Public Interest Algorithms: An idea whose time has come, and  will quickly be shelved by free-market ideology

Former FCC Chairman Tom Wheeler has proposed a technical measure to defend against the trend of social media to divide us: Public Interest Algorithms.  See this in the Brookings Institution website: Wheeler on Public Interest Algorithms

Tom Wheeler is a very smart guy, so why has he poisoned his concept by branding it as a public interest initiative?  In an era when free-market ideologues hold sway over the intransigent core of Republicans in Congress, and Silicon Valley is jam-packed with libertarians, anything that smacks of public interest is derided as an instrument of the Nanny State.  If you can’t legislate restaurants to stop providing super-sized soft drinks to their customers (a clear public health hazard), how are you going to keep at bay the Sultans of Social Media who will fight tooth and nail against public interest algorithms tampering with their business models?

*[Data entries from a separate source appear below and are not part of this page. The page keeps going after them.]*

First-principles data

full-Heusler InNi₂Ti by rev-vdW-DF2 → volume per atom 14.1 A^3/atom
Zr2GeSiO8 (space group P-4m2), -1.5% biaxial strain in the (100) plane by LDA → volume per atom 23.9 A^3/atom
SrCN2 (space group R-3m) by AM05 → lowest optical phonon frequency at Γ (imaginary shown as negative) -629.2 cm⁻¹
chalcopyrite ZnGeAs2 (space group I-42d), -1.5% biaxial strain in the (110) plane, other dimensions held by GGA-PBEsol → average nearest-neighbour interatomic distance 2.411 Å, shortest As–X distance (X in the first shell) 2.409 Å, distance from arsenic to the furthest atom in its first coordination sphere 2.428 Å
orthorhombic AsSI (space group Pnma), (001) biaxial strain, ε = +1% by PET-OMat-S+D3(BJ) (machine-learned potential) → volume per atom 26.9 A^3/atom
tetragonal SnRuSr₂O₆ (space group P4/mmm) by GGA-PBEsol → DOS within ~0.2 eV of E_F 0.412 states/eV per atom, maximum spin magnetic moment on a single atom 0.000 μ_B
fcc Ni, alternating spin-up and spin-down (001) planes by GGA-PBEsol → maximum spin magnetic moment on a single atom 0.000 μ_B, total energy minus that of the run with ferromagnetic starting moments 52.31 meV per Ni atom; vs experiment: Ni (Fm-3m): ordered moment = 0.62 μB (for Ni, neutron scattering)
monoclinic NiPt₅Co₁₀ (space group Pm) by GGA-PBEsol → average distance from the Pt site to its 12 nearest neighbors 2.606 Å
tetragonal InCr₂LiF₈ (space group I422) by LDA+U → calculated bandgap energy 1.55 eV
tetragonal Ni₆PtMn (space group P4/mmm), +2% uniaxial strain parallel to [110] by GGA-PBEsol → mean strain normal to the load axis -0.600 %
Hf2Zr3O10 (space group I4/mmm) by r²SCAN → calculated bandgap energy 3.87 eV
cubic NbTa (space group Pm-3m), constrained to the TaW lattice by GGA-PBEsol → average nearest-neighbour interatomic distance 2.779 Å, average distance from the Nb site to its 8 nearest neighbors 2.779 Å
LuAgNF (space group R3m) by PBE+D3(BJ) → average electron effective mass 0.44 m_e
monoclinic NiTiSi₄ (space group P2/c), at 10 GPa by MACE-MPA-0 (machine-learned potential) → volume per atom 12.2 A^3/atom
monoclinic Al₇Co (space group P2/m), (001) biaxial strain, ε = +1.5% by EAM (force field) → volume per atom 16.3 A^3/atom
MgTiO3 (space group C2/m), +1.5% biaxial strain in the (001) plane by MACE-MPA-0+D3(BJ) (machine-learned potential) → volume per atom 10.8 A^3/atom; vs experiment: unstrained MgTiO3 (R-3): volume = 10.25 Å³/atom (diffraction)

A current Senate hearing on Russian meddling with U.S. elections via social media finds Facebook and Twitter PR spinners making conciliatory noises while at the same time holding fast to their narrative of social media as the best outlets for the freest flow of information ever conceived of by the human race.  The problem with this narrative is the unbounded nature of the “flow.”  It’s not like a stream that gathers the contributions of multiple tributaries and flows in a direction (toward the truth or at least a wide consensus). It’s not even like a river that has overleapt its banks in a flood, since a flood, too, still has a recognizable shape and direction.  It is a deluge pounding down anywhere and everywhere, a Hurricane Harvey hovering over continents. The “public interest” is a drowning victim.